- Text segment
┌──

Re: [PATCH v4 3/4] drm: Document variable refresh properties

Michel Dänzer <michel@xxxxxxxxxxx> · Thu, 1 Nov 2018 11:58:24 +0100

On 2018-10-31 6:54 p.m., Kazlauskas, Nicholas wrote:
> On 10/31/18 12:20 PM, Michel Dänzer wrote:
>> On 2018-10-31 3:41 p.m., Kazlauskas, Nicholas wrote:
>>> On 10/31/18 10:12 AM, Michel Dänzer wrote:
>>>> On 2018-10-31 2:38 p.m., Kazlauskas, Nicholas wrote:
>>>>> On 10/30/18 11:34 AM, Kazlauskas, Nicholas wrote:
>>>>>>
>>>>>> I understand the issue you're describing now. The timestamp is supposed
>>>>>> to signify the end of the current vblank. The call to get scanout
>>>>>> position is supposed to return the number of lines until scanout (a
>>>>>> negative value) or the number of lines since the next scanout began (a
>>>>>> positive value).
>>>>>>
>>>>>> The amdgpu driver calculates the number of lines based on a hardware
>>>>>> register status position which returns an increasing value from 0 that
>>>>>> indicates the current vpos/hpos for the display.

└──

According to the email thread on variable refresh properties, what is the timestamp supposed to signify?

- Dataset excerpts
┌──

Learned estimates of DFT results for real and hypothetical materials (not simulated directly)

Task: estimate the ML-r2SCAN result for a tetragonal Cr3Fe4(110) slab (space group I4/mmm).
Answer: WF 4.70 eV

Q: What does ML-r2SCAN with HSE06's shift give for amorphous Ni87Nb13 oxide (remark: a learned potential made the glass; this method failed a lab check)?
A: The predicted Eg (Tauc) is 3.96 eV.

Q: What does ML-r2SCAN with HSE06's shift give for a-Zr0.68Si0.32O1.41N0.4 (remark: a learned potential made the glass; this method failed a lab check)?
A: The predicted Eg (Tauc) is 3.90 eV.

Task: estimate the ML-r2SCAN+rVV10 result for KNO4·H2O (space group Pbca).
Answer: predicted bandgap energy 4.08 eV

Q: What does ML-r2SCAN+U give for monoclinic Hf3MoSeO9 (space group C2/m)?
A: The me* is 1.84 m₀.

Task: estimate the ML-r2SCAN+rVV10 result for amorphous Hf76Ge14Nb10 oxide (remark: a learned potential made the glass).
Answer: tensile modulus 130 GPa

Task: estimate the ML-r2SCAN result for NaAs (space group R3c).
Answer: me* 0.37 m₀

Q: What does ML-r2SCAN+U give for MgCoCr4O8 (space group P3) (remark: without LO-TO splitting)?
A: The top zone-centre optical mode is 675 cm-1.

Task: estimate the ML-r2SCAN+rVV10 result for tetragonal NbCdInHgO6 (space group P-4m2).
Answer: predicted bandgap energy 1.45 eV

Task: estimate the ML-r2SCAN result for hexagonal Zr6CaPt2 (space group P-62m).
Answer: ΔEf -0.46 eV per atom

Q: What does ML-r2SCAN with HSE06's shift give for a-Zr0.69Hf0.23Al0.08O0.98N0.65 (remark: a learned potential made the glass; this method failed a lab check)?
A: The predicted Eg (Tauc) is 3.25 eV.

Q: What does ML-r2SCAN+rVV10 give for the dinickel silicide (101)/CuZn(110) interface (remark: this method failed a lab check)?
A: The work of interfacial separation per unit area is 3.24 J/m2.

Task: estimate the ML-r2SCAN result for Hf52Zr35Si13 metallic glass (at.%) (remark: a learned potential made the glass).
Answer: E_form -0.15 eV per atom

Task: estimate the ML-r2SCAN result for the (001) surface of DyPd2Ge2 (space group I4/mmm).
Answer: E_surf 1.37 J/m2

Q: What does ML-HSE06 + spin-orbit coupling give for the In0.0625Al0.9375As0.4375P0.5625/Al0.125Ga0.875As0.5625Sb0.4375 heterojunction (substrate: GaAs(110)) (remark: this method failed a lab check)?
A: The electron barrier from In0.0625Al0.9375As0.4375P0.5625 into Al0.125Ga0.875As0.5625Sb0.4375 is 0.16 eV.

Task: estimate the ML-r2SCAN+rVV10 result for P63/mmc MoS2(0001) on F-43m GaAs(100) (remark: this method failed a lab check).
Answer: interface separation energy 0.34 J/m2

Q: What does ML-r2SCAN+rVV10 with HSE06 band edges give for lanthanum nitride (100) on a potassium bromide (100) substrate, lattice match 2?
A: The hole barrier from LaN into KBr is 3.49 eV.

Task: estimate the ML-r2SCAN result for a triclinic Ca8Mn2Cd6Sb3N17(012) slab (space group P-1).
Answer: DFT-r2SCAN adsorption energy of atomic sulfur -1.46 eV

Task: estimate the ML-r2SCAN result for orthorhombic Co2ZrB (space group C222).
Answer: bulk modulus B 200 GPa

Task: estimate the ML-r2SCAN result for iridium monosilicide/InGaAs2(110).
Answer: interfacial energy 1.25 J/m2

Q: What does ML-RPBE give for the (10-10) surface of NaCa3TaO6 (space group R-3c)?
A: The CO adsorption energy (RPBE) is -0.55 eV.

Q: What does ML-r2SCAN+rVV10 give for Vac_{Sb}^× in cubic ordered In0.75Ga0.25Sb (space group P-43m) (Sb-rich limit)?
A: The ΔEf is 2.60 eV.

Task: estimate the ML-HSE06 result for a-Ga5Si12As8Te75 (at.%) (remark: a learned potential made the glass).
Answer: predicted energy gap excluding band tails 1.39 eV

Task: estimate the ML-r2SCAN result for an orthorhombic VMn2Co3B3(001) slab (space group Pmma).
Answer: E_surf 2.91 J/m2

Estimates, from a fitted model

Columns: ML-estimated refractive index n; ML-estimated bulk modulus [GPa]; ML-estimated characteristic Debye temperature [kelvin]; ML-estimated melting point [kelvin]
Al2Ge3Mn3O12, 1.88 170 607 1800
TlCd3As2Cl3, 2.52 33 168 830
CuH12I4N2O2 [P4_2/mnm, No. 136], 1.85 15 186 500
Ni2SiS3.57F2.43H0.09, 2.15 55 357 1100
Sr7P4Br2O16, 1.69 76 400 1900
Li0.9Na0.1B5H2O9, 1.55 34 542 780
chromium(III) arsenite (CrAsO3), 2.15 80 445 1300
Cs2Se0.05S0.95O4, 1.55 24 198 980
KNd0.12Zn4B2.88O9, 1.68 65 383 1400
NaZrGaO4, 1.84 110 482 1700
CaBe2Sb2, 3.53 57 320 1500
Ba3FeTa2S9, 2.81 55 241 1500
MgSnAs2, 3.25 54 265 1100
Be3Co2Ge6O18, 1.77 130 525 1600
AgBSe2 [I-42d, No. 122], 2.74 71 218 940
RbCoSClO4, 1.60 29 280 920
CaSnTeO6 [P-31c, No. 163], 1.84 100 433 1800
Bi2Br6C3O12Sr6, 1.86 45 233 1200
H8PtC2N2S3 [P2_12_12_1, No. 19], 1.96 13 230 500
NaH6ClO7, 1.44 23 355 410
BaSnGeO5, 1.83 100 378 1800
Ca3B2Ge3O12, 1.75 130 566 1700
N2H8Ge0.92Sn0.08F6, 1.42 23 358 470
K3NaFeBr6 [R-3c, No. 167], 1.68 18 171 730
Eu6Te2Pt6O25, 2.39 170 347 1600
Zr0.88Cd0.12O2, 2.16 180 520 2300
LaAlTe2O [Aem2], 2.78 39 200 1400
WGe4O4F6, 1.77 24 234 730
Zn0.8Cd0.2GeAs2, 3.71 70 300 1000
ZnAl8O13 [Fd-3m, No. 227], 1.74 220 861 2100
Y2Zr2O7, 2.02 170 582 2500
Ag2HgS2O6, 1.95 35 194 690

└──
┌──

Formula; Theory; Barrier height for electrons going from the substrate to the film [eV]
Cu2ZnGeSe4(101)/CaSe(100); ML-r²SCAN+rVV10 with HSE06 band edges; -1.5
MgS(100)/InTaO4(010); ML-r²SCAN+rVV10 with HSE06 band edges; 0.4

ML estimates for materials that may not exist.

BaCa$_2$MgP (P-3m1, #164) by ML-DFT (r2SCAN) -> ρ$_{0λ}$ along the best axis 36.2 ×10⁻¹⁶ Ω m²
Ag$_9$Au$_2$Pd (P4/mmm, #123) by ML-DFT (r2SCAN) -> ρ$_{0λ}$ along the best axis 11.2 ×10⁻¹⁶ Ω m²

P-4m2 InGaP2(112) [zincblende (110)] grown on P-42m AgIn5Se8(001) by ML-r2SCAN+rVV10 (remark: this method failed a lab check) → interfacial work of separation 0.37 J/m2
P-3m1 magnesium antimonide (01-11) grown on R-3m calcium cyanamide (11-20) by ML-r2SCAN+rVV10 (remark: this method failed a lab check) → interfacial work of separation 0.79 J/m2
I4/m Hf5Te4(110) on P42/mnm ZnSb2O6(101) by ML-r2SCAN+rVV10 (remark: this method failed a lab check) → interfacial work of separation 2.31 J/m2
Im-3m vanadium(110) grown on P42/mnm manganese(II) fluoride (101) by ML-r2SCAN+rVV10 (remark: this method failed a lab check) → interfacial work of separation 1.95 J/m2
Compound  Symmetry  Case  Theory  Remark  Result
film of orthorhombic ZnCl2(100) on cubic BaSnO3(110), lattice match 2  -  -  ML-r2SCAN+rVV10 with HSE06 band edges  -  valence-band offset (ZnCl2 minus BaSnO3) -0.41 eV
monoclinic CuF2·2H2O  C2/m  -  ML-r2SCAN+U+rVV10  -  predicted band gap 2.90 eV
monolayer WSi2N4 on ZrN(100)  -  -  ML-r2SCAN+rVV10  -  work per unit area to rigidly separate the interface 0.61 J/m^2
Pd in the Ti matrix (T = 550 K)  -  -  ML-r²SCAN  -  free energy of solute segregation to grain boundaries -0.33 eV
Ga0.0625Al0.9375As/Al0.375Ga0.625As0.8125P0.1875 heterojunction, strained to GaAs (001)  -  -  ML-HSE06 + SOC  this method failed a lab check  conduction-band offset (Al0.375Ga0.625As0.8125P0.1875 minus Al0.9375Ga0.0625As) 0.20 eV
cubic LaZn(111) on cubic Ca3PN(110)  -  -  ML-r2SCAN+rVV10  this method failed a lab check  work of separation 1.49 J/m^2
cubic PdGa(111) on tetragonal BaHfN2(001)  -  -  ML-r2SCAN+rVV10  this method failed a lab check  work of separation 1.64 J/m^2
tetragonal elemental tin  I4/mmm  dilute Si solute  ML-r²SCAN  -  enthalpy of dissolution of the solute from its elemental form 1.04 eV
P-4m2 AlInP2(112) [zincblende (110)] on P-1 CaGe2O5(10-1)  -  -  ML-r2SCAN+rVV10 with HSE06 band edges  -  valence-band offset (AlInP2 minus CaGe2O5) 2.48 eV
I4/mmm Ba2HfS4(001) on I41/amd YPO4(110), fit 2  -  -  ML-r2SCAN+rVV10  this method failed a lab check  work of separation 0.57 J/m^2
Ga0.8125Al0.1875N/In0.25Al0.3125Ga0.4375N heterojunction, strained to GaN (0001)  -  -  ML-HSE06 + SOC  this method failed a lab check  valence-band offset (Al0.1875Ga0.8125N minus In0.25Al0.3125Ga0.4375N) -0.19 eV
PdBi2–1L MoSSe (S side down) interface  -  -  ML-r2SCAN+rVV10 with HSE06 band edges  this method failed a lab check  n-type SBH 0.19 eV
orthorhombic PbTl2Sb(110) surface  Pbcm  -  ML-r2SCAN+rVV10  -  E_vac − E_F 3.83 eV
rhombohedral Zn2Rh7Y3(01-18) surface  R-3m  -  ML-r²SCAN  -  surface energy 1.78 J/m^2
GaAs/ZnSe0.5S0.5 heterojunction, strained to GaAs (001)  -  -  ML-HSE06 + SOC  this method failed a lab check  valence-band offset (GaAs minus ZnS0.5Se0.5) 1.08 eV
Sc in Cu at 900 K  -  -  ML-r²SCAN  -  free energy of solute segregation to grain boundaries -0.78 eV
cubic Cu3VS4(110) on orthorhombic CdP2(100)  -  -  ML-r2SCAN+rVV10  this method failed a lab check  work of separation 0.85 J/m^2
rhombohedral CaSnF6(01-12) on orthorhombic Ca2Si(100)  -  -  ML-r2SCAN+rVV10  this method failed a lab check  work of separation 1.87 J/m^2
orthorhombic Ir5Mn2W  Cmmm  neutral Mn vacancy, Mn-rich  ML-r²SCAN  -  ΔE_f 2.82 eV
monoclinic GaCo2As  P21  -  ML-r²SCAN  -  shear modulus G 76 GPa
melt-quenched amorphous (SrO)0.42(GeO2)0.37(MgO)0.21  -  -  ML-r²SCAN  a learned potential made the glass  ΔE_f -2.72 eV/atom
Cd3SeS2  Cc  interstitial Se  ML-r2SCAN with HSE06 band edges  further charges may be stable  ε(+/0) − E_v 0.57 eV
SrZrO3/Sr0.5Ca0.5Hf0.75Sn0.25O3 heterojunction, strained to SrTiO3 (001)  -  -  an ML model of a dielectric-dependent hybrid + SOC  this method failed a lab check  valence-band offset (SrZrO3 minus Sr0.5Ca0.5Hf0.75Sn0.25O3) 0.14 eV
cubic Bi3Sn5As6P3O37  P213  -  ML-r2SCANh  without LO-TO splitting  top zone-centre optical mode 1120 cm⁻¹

└──

- Task answer
The end of the current vblank.